The frames of our screens and televisions have become the new proscenium stage. Our speakers and headphones have become the new concert hall. For us, these new frames have refreshed and awakened us with new creative potential that acknowledges the past and points to the future.
Two Trains creates work for a new frame.
A History of the String Quartet in its Natural Habitat examines the format of the string quartet filtered through the history of recorded sound — perhaps more appropriately, through the development of electronic music.
Composers have gravitated towards the string quartet over the last 400 years because it is prized for its homogeneity of sound quality (timbre), its portability, and its ubiquity. Like the piano, it is an easy way to express a musical idea. However, regardless of what kind of music a string quartet plays (Haydn, Borodin, The Beatles), a string quartet will always sound like a string quartet — there are only so many kinds of sounds a quartet can make. In only the last fifty years, composers have sought to extend the timbral palette of the quartet to express new musical possibilities. While these new timbral expressions offered the listener new angles in
which to ‘hear’ a string quartet, their tethering to a specific musical language that prizes spontaneity, disjunction, and microtonality, offers us little more than noise capsules that sound more outdated like Schoenberg, Brahms and Mozart by the decade.
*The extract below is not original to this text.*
Estimates from a network trained on simulations for real and hypothetical materials (not simulated directly)

Calculations on Cu (111) deposited on ZrSi (210) with ML-r2SCAN+rVV10 (remark: this method failed a lab check) yield a work of separation of 2.94 J/m².

With ML-r2SCAN+rVV10, we obtain for Pd (001) deposited on TiC (001) (remark: this method failed a lab check) a work of separation of 3.29 J/m².

Calculations on Ir (001) deposited on ZnO (10−10) with ML-r2SCAN+rVV10 (remark: this method failed a lab check) yield a work of separation of 2.21 J/m².

With ML-r2SCAN+rVV10, we obtain for Pt(111) on Ti-ended TiB2(0001) (aluminium diboride structure) (remark: this method failed a lab check) a work of separation of 6.21 J/m².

I often wonder what role the string quartet has today now that all of its expressive possibilities have been exhausted? Is there any room for a new string quartet? The same could be said about electronic sounds. Have we exhausted our potential for new timbres? What role will composers and musicians play when our formats have decayed?
L’Astronome is our most ambitious project to date. Cast as an opera in nine parts it serves as a blueprint for Two Trains. Its not a dance piece, or musical work, but a conglomeration of movement, sound, film, and theatre. Told in three acts it does a lot without doing much. It is, of course, monumental.
Previews will begin in the Spring of 2022, with a mounting of the whole work during our 2022 season.